- Canada's exports to its biggest partner fall 6.3% in March
- Report dents outlook for economy's recovery from oil shock
Canada’s economic recovery just hit a big U.S. pothole.
The nation’s exports to the U.S. plunged at a pace not seen since the last recession, Statistics Canada reported Wednesday, producing a record trade deficit of C$3.41 billion ($2.65 billion) in March.
The report mirrored data released separately by the Commerce Department for U.S. trade and has rekindled concern a stalling American recovery poses a major global risk. Weaker demand threatens to derail rebounds underway in many of the U.S.’s main trading partners including Canada.
“Canada is still not out of its economic misfortune,” Nick Exarhos, an economist at CIBC World Markets in Toronto, said in a telephone interview. “The economy has lost much of its momentum.”
Canadian exports fell 4.8 percent to C$41 billion in March, the lowest in two years, extending the 6.6 percent drop the prior month. The two-month decline is the biggest since 2009.
Exports to the U.S. fell 6.3 percent and are down 13 percent in two months. The trade surplus with the U.S., which consumes about three-quarters of Canada’s exports, shrank to the narrowest since December 1993.

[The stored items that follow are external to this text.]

P 4.087 23.178 -6.792
Ga 2.728 2.729 -5.458
Al 0.002 5.464 -5.459
Ga -2.702 8.162 -5.461
Ga 2.729 8.194 -5.458
Al -0.003 10.918 -5.462
Ga 8.167 13.618 -5.459
Ga -2.706 13.683 -5.462
Ga 2.73 13.651 -5.46
Al 0.007 16.37 -5.479
Al 5.466 16.376 -5.46
Ga 2.736 19.107 -5.467
Al 5.451 10.923 -5.447
P 1.362 6.831 -4.101
P -1.367 9.558 -4.096
P 4.089 9.558 -4.092
P 1.361 12.286 -4.101
P 6.808 12.273 -4.085
P -1.352 15.036 -4.092
P 4.1 15.014 -4.098
P 1.377 17.716 -4.132
P 6.827 17.747 -4.099
P 4.108 20.468 -4.108
P 9.485 14.936 -4.005
Ga 0.004 2.767 -2.764
Ga 0.011 19.066 -2.771
Ga -2.727 5.467 -2.73
Ga 2.73 5.466 -2.736
Ga 0.001 8.191 -2.731
Ga 5.459 8.189 -2.732
Ga 2.726 10.922 -2.729
Ga 0.001 13.65 -2.733
Ga 5.46 13.652 -2.724
Ga 2.735 16.376 -2.735
P 1.437 20.399 -1.451
P 1.367 4.109 -1.373
P -1.362 6.83 -1.362
P 4.099 6.824 -1.369
P 1.363 9.558 -1.365
P 4.097 12.281 -1.363
P 1.365 15.019 -1.37
P 6.815 15.017 -1.351
P -1.36 17.743 -1.367
P 4.112 17.73 -1.372
Al 0.001 5.463 0
Ga 2.732 8.188 -0.004
Al 0 10.92 -0.002
Al 5.461 10.915 0
Ga 2.731 13.649 -0.006
Al 0.002 16.377 0
P 4.085 15.035 1.347
P 1.363 6.83 1.36
P 4.097 9.551 1.36
P 1.362 12.286 1.354
P 6.821 12.287 1.358
P 1.365 17.746 1.364
Ga 2.731 5.47 2.731
Ga 2.718 10.912 2.71
P 4.043 12.361 4.033

Hf in place of one Al atom (Al5Ga18HfP24, atomic moments summing to 0.6 μB), relaxed in HSE06:
48
Lattice="-5.4598 -5.4598 5.4598 -5.4598 5.4598 5.4598 -5.4598 0 -10.9197" pbc="T T T"
P -6.792 1.346 -6.849
Ga -8.146 -2.675 -5.468
Al -5.434 0.006 -5.478
Ga -8.154 2.678 -5.464
P -6.788 -1.33 -4.097
P -9.548 1.347 -4.096
P -9.477 -3.995 -4.034
Ga -2.746 -0.007 -2.754
Ga -10.915 -2.679 -2.704
Ga -8.181 0.001 -2.731
Ga -10.909 2.684 -2.701
P -6.822 -4.082 -1.361
P -4.089 -1.374 -1.372
P -6.818 1.373 -1.376
P -9.545 4.086 -1.372
P -9.551 -1.332 -1.342
P -12.289 1.347 -1.339
Ga -8.188 -2.72 -0.006
Al -10.923 0.004 0.023
Al -5.453 0.005 -0.034
Ga -8.187 2.724 -0.006
P -9.554 -4.084 1.349
P -6.824 -1.333 1.329
P -4.084 1.349 1.327
P -12.287 -1.375 1.36
P -9.557 1.373 1.364
P -6.83 4.087 1.36
Ga -10.919 -2.727 2.723
Ga -5.458 -2.679 2.69
Ga -13.629 -0.007 2.741
Ga -8.195 -0.001 2.717
Ga -2.738 0.007 2.729
Ga -10.916 2.733 2.723
Ga -5.467 2.684 2.688
P -6.895 -3.995 4.019
P -4.031 3.993 4.026
P -9.588 -1.33 4.084
P -4.093 -1.349 4.091
P -6.827 1.346 4.082
Ga -8.222 2.678 5.45
Hf -5.459 -5.454 5.455
Ga -8.229 -2.676 5.45
Al -10.943 0.006 5.466
Al -5.459 0.003 5.454
P -6.823 -1.351 6.816
P -9.583 1.344 6.835
P -6.885 3.99 6.88
Ga -8.175 0.008 8.176

Hf in place of one Al atom (Al5Ga18HfP24, charge -1, atomic moments summing to 1 μB), relaxed in HSE06:
48
Lattice="-5.4598 -5.4598 5.4598 -5.4598 5.4598 5.4598 -5.4598 0 -10.9197" pbc="T T T"
P -6.811 1.349 -6.843
Ga -8.166 -2.703 -5.457
Al -5.448 0.003 -5.484
Ga -8.17 2.705 -5.477
P -6.797 -1.337 -4.098
P -9.556 1.367 -4.098
P -9.474 -4.022 -4.016
Ga -13.617 -0.005 -2.754
Ga -2.76 0.003 -2.769
Ga -10.909 -2.699 -2.711
Ga -5.46 -2.723 -2.727
Ga -8.192 0.005 -2.739
Ga -10.929 2.702 -2.706
P -4.093 -1.367 -1.374
P -6.823 1.367 -1.375
P -9.545 4.087 -1.366
P -6.809 -4.084 -1.337
P -9.556 -1.328 -1.339
P -12.285 1.343 -1.34
Ga -8.191 -2.715 -0.002
Al -10.927 0.003 0.031
Al -5.456 0.004 -0.028
Ga -8.192 2.724 -0.002
P -9.573 -4.085 1.335
P -6.824 -1.333 1.339
P -4.094 1.347 1.339
P -12.288 -1.371 1.374
P -1.437 -1.431 1.436
P -9.558 1.369 1.375
P -6.839 4.085 1.362
Ga -10.921 -2.725 2.725
Ga -5.466 -2.703 2.708
Ga -8.188 0.005 2.734
Ga -2.763 -0.003 2.75
Ga -5.449 2.708 2.707
Ga -13.618 0.003 2.762
P -6.906 -4.023 4.012
P -4.114 -1.364 4.113
P -9.586 -1.333 4.094
P -6.824 1.367 4.095
Ga -8.215 -2.701 5.446
Hf -5.467 -5.443 5.465
Al -10.936 0.002 5.482
Al -5.462 0.004 5.46
Ga -8.214 2.701 5.471
P -6.808 -1.367 6.803
P -9.571 1.346 6.839
P -9.489 -1.417 9.487

Hf in place of one Al atom (Al5Ga18HfP24, charge -2, atomic moments summing to 0.6 μB), relaxed in HSE06:
48
Lattice="-5.4598 -5.4598 5.4598 -5.4598 5.4598 5.4598 -5.4598 0 -10.9197" pbc="T T T"
P -6.809 1.348 -6.848
Ga -8.165 -2.697 -5.461
Al -5.456 0.005 -5.489
Ga -8.171 2.709 -5.481
P -6.796 -1.337 -4.096
P -9.555 1.364 -4.1
P -9.469 -4.029 -4.02
Ga -2.759 0 -2.769
Ga -10.908 -2.695 -2.716
Ga -5.462 -2.732 -2.727
Ga -13.618 -0.01 -2.749
Ga -8.194 0.01 -2.74
Ga -10.926 2.705 -2.708
Ga -5.462 2.725 -2.732
P -4.096 -1.371 -1.375
P -6.823 1.366 -1.369
P -9.544 4.087 -1.364
P -6.805 -4.083 -1.33
P -9.554 -1.332 -1.337
P -12.283 1.341 -1.341
Ga -8.193 -2.725 0
Al -10.932 0 0.026
Al -5.452 0.002 -0.021
Ga -8.193 2.715 -0.001
P -9.582 -4.085 1.333
P -6.827 -1.337 1.34
P -4.093 1.348 1.337
P -12.285 -1.378 1.375
P -1.436 -1.424 1.433
P -9.564 1.368 1.373
P -6.839 4.082 1.359
Ga -5.461 -2.699 2.708
Ga -8.186 0.011 2.736
Ga -2.76 -0.004 2.744
Ga -5.447 2.715 2.71
Ga -13.617 0.001 2.76
P -6.905 -4.029 4.01
P -4.112 -1.352 4.112
P -9.588 -1.332 4.091
P -6.822 1.364 4.094
Ga -8.212 -2.693 5.445
Hf -5.474 -5.437 5.472
Al -10.93 0.003 5.488
Al -5.461 0.001 5.459
Ga -8.214 2.702 5.469
P -6.809 -1.357 6.805
P -9.568 1.342 6.84
P -9.498 -1.398 9.498

Hf in place of one Al atom (Al5Ga18HfP24, charge -3), relaxed in HSE06:
48
Lattice="-5.4598 -5.4598 5.4598 -5.4598 5.4598 5.4598 -5.4598 0 -10.9197" pbc="T T T"
Hf -5.48 0.01 -10.881
P -6.904 -1.413 -9.457
P -9.568 -1.356 -6.796
P -6.803 1.357 -6.837
Ga -8.169 -2.711 -5.455
Al -10.912 0.005 -5.453
Al -5.444 0.015 -5.47
Ga -8.172 2.724 -5.479
P -12.25 -1.371 -4.119
P -6.796 -1.324 -4.093
P -9.549 1.375 -4.097
P -9.457 -4.046 -4.008
Ga -13.591 0.008 -2.758
Ga -2.765 -0.007 -2.777
Ga -10.894 -2.705 -2.717
Ga -5.454 -2.702 -2.721
Ga -8.182 0.02 -2.733
Ga -10.915 2.706 -2.7
P -14.946 -1.357 -1.42
P -4.09 -1.355 -1.36
P -6.815 1.38 -1.364
P -9.542 4.103 -1.353
P -6.797 -4.066 -1.324
P -9.549 -1.314 -1.334
P -12.273 1.342 -1.331
Ga -8.182 -2.689 0.006
Al -10.911 0.009 0.042
Al -5.455 0.012 -0.018
Ga -8.185 2.741 0.006
P -9.569 -4.068 1.339
P -4.09 1.356 1.348
P -12.273 -1.363 1.38
P -6.813 -1.323 1.355
P -9.552 1.383 1.383
P -6.827 4.098 1.364
Ga -10.91 -2.706 2.736
Ga -5.451 -2.712 2.728
Ga -8.178 0.02 2.742
Ga -5.435 2.728 2.728
Ga -13.591 -0.008 2.783
Ga -2.764 0.026 2.763
P -6.895 -4.049 4.014
P -9.574 -1.318 4.103
P -6.811 1.374 4.106
Ga -8.194 -2.708 5.447
Al -10.928 0.013 5.484
Ga -8.205 2.704 5.478
P -9.561 1.342 6.849

Ge in place of one Al atom (Al11Ga36GeP48, charge +1), relaxed in r2SCAN:
96
Lattice="5.4598 10.9197 5.4598 5.4598 5.4598 -10.9197 -5.4598 10.9197 -5.4598" pbc="T T T"
Ga 0.03 13.644 -13.64
P 1.367 15.018 -12.275
Ga 2.722 8.202 -10.893
Al 0.001 10.922 -10.914
Ga 2.736 13.647 -10.912
Al 0.003 16.38 -10.907
Ga 2.73 19.109 -10.917
P 4.095 9.566 -9.554
P 1.363 12.289 -9.554
P -1.368 15.017 -9.553
P 4.092 15.022 -9.552
P 1.365 17.75 -9.555
P 4.092 20.477 -9.554
Ga 2.724 5.496 -8.181
Ga -0.004 8.197 -8.184
Ga 5.436 8.201 -8.18
Ga 2.729 10.929 -8.184
Ga -2.722 10.956 -8.195
Ga 5.454 13.648 -8.194
Ga 0.005 13.658 -8.189
Ga 2.727 16.385 -8.186
Ga 5.456 19.109 -8.189
Ga 2.729 21.842 -8.192
P 4.101 6.828 -6.814
P 1.366 9.557 -6.827
P 6.828 9.551 -6.832
P -1.354 12.288 -6.819
P 4.099 12.289 -6.822
P 1.366 15.021 -6.82
P 6.817 15.02 -6.827
P 4.094 17.75 -6.822
P 1.366 20.479 -6.828
P 6.828 20.472 -6.826
P 4.098 23.212 -6.833
Ga 2.735 2.737 -5.464
Al 0.004 5.462 -5.459
Ga 2.73 8.198 -5.455
Ge -5.457 10.921 -5.457
Al 0.013 10.92 -5.456
Al 5.463 10.92 -5.463
Ga 8.184 13.646 -5.488
Ga -2.72 13.66 -5.483
Ga 2.73 13.651 -5.459
Al -0.004 16.38 -5.456
Al 5.449 16.38 -5.46
Ga 2.724 19.11 -5.46
Ga -2.721 8.183 -5.429
P 1.366 6.829 -4.097
P -1.357 9.558 -4.093
P 4.099 9.561 -4.094
P -4.099 12.282 -4.099
P 1.365 12.29 -4.094
P 6.834 12.295 -4.102
P -1.373 15.011 -4.091
P 4.092 15.019 -4.094
P 9.561 15.024 -4.098
P 6.814 17.75 -4.099
P 1.357 17.755 -4.086
P 4.081 20.479 -4.088
Ga 0.026 2.742 -2.736
Ga -2.724 5.462 -2.723
Ga 2.736 5.469 -2.731
Ga 0.007 8.187 -2.724
Ga 5.461 8.191 -2.729
Ga -2.718 10.895 -2.717
Ga 2.734 10.925 -2.732
Ga 0.002 13.649 -2.729
Ga 5.459 13.65 -2.736
Ga 2.727 16.382 -2.73
Ga -0.029 19.106 -2.735
P 1.366 4.106 -1.364
P -1.362 6.828 -1.363
P 4.098 6.829 -1.362
P 1.367 9.562 -1.368
P -1.368 12.288 -1.368
P 4.098 12.29 -1.365
P 1.366 15.017 -1.368
P 6.831 15.019 -1.379
P -1.362 17.738 -1.363
P 4.087 17.752 -1.363
P 1.361 20.484 -1.359
Al 0.002 5.468 0.003
Ga 2.726 8.189 -0.006
Al 0.001 10.915 0.001
Al 5.46 10.921 -0.01
Ga 2.73 13.65 -0.003
Al 0 16.368 0.001
P 1.365 6.831 1.364
P 4.093 9.561 1.356
P 1.368 12.29 1.368
P 6.821 12.29 1.354
P 4.094 15.012 1.368
P 1.362 17.738 1.363
Ga 2.725 5.462 2.726
Ga 2.721 10.898 2.721
P 4.101 12.283 4.101

Ge in place of one Al atom (Al11Ga36GeP48, charge -1), relaxed in r2SCAN:
96
Lattice="5.4598 10.9197 5.4598 5.4598 5.4598 -10.9197 -5.4598 10.9197 -5.4598" pbc="T T T"
P 1.349 15.026 -12.308
Ga 2.778 8.14 -10.909
Ga 2.717 13.66 -10.936
Al -0.01 16.385 -10.931
Ga 2.732 19.119 -10.917
P 4.093 9.562 -9.555
P 1.364 12.285 -9.573
P -1.37 15.018 -9.561
P 4.091 15.015 -9.564
P 1.359 17.746 -9.562
P 4.104 20.476 -9.553
Ga 5.463 8.222 -8.18
Ga 2.723 10.923 -8.197
Ga -0.001 13.645 -8.202
Ga 5.457 13.648 -8.193
Ga 2.732 16.384 -8.197
Ga 5.474 19.108 -8.188
Ga 2.732 21.83 -8.181
Ga 5.403 24.575 -8.187
P 4.083 6.833 -6.83
P 1.358 9.558 -6.83
P 6.827 9.578 -6.802
P -1.37 12.293 -6.837
P 4.095 12.277 -6.824
P 1.37 15.004 -6.846
P 6.816 15.005 -6.821
P 4.101 17.742 -6.83
P 6.87 20.449 -6.835
P 1.363 20.467 -6.82
P 4.1 23.181 -6.807
Ga 2.717 8.184 -5.461
Al -0.012 10.926 -5.47
Ga 2.731 13.647 -5.463
Ga -2.72 13.683 -5.456
Al 0.017 16.365 -5.478
Al 5.46 16.376 -5.457
Ga 2.74 19.104 -5.458
Al 5.507 21.813 -5.494
Al 5.44 10.904 -5.444
Ga 8.141 13.626 -5.423
Ge -5.341 10.727 -5.343
P 1.346 6.826 -4.095
P 4.072 9.544 -4.089
P -1.388 9.567 -4.111
P 6.797 12.248 -4.082
P 1.357 12.287 -4.101
P -4.061 12.396 -4.061
P -1.341 15.039 -4.092
P 4.099 15.006 -4.096
P 1.38 17.708 -4.123
P 6.815 17.745 -4.093
P 4.156 20.467 -4.149
P 9.349 14.957 -3.961
Ga 0.035 19.086 -2.778
Ga 2.797 21.839 -2.821
Ga 0.01 2.678 -2.68
Ga 2.723 5.463 -2.736
Ga -0.017 8.201 -2.741
Ga 5.457 8.188 -2.729
Ga -2.742 10.949 -2.742
Ga 2.722 10.925 -2.727
Ga 5.461 13.642 -2.72
Ga 0.002 13.659 -2.727
Ga -2.72 16.392 -2.72
Ga 2.738 16.37 -2.727
Ga 8.099 16.379 -2.663
Ga 5.459 19.102 -2.737
P 1.5 20.416 -1.572
P 1.364 4.103 -1.367
P -1.372 6.832 -1.372
P 4.095 6.818 -1.365
P 1.356 9.556 -1.369
P -1.357 12.288 -1.356
P 4.09 12.282 -1.359
P 1.366 15.017 -1.355
P 4.114 17.722 -1.361
P -1.359 17.771 -1.358
P 6.77 15.006 -1.306
Ga 2.733 19.116 -0.057
Al -0.007 5.462 -0.006
Ga 2.726 8.188 -0.003
Al 0.011 10.926 0.012
Al 5.463 10.916 0.002
Ga 2.732 13.648 0.015
Ga 8.183 13.643 -0.002
Al 0.001 16.399 0.002
Al 5.427 16.353 0.047
P 1.351 17.789 1.349
P 1.361 6.82 1.362
P 4.098 9.545 1.356
P 1.385 12.271 1.385
P 6.828 12.286 1.356
P 4.087 14.988 1.41
Ga 2.717 16.389 2.715
Ga 2.767 10.901 2.768
P 4.167 12.202 4.168

Ge in place of one Al atom (Al11Ga36GeP48, atomic moments summing to 0.5 μB), relaxed in r2SCAN:
96
Lattice="5.4598 10.9197 5.4598 5.4598 5.4598 -10.9197 -5.4598 10.9197 -5.4598" pbc="T T T"
P 1.372 17.778 -15.004
Ga 2.73 10.918 -13.647
Ga -0.006 13.646 -13.64
Ga 2.731 16.376 -13.647
P 1.36 15.019 -12.287
P 4.097 23.212 -12.281
Ga 2.735 8.184 -10.902
Al 5.459 10.921 -10.919
Ga 2.73 13.65 -10.921
Al -0.002 16.381 -10.918
Al 5.461 16.374 -10.916
Ga 2.728 19.107 -10.917
Al 5.46 21.841 -10.917
Ge 5.476 27.241 -10.9
P 4.091 9.564 -9.552
P 1.363 12.286 -9.562
P -1.366 15.019 -9.557
P 4.093 15.016 -9.555
P 1.362 17.746 -9.554
P 4.098 20.474 -9.556
Ga 2.689 5.471 -8.154
Ga -0.005 8.191 -8.186
Ga 5.446 8.199 -8.184
Ga -2.697 10.931 -8.229
Ga 2.725 10.925 -8.187
Ga 8.188 10.923 -8.19
Ga 0.002 13.65 -8.194
Ga 5.455 13.647 -8.189
Ga 2.731 16.38 -8.189
Ga 8.191 16.365 -8.186
Ga 5.461 19.106 -8.186
Ga 2.732 21.836 -8.19
P 4.089 6.828 -6.818
P 1.361 9.559 -6.824
P 6.824 9.558 -6.82
P -1.361 12.288 -6.829
P 4.095 12.284 -6.82
P 1.365 15.015 -6.83
P 6.819 15.014 -6.823
P 4.095 17.745 -6.822
P 9.559 17.743 -6.817
P 1.364 20.476 -6.826
P 6.835 20.468 -6.829
P 4.097 23.199 -6.822
Ga 2.731 2.731 -5.462
Ga -2.723 8.186 -5.464
Ga 2.724 8.191 -5.455
Al -0.001 10.922 -5.46
Al 5.456 10.914 -5.453
Ga 8.172 13.641 -5.455
Ga -2.727 13.658 -5.471
Ga 2.729 13.65 -5.46
Al 0.004 16.374 -5.463
Al 5.456 16.378 -5.456
Ga 2.733 19.111 -5.459
Al 5.474 21.83 -5.471
P 1.356 6.827 -4.096
P -1.368 9.559 -4.098
P 4.088 9.555 -4.092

A sluggish economy south of the border is to blame. The world’s largest economy is emerging from its slowest quarter in two years, with U.S. output expanding at a 0.5 percent annualized pace in the first quarter. As American companies worked to get inventories in line with weaker demand and U.S. consumers cut back, the consequences are being felt globally.
The Commerce Department reported U.S. imports in percentage terms fell by the most in seven years, adding to a growing litany of global headwinds for countries like Canada that include volatile markets and slowing growth in China.

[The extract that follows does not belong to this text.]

C 5.862 4.824 3.306
C 2.889 5.559 3.296
C -0.112 6.282 3.318
C 7.988 7.051 3.28
Si 8.845 10.484 3.846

Bank of Canada policy makers have pointed in recent speeches to the risks from weaker global growth, which make companies more reluctant to expand hiring or investment. They have also warned the surge in first quarter output -- expected to bring growth in Canada to about 3 percent -- will fade, a forecast the data seem to be validating.
For Canada though, the biggest worry is the U.S. economy.
“You factor in uncertainty over the U.S. economic outlook outlook, U.S. capital expenditures that are still uncertain and Canadian dollar strength, you’re left with the idea that Canadian exports will remain mediocre,” said David Watt, chief economist at HSBC Holdings Plc’s Canadian unit in Toronto.
Central bank Governor Stephen Poloz said last month he probably would have considered cutting interest rates had the federal government not ramped up fiscal stimulus. Traders increased bets on rate cuts later this year.
The Canadian dollar weakened by 1.2 percent to C$1.2876 per U.S. dollar at 1:32 p.m. Toronto time. The currency is still 6.8 percent stronger over the last three months, a gain the Bank of Canada identified last month as another risk to export growth.
Trading in overnight index swaps indicates a 17 percent chance of a rate cut this year, up from 4 percent Tuesday. Yields on Canadian government two-year debt fell to 0.59 percent, widening the spread to 16 basis points below equivalent-maturity U.S. yields, from 11 points Tuesday.
“This is a simply horrible report ,” Derek Holt, Scotiabank’s vice-president of economics in Toronto, wrote in a research note.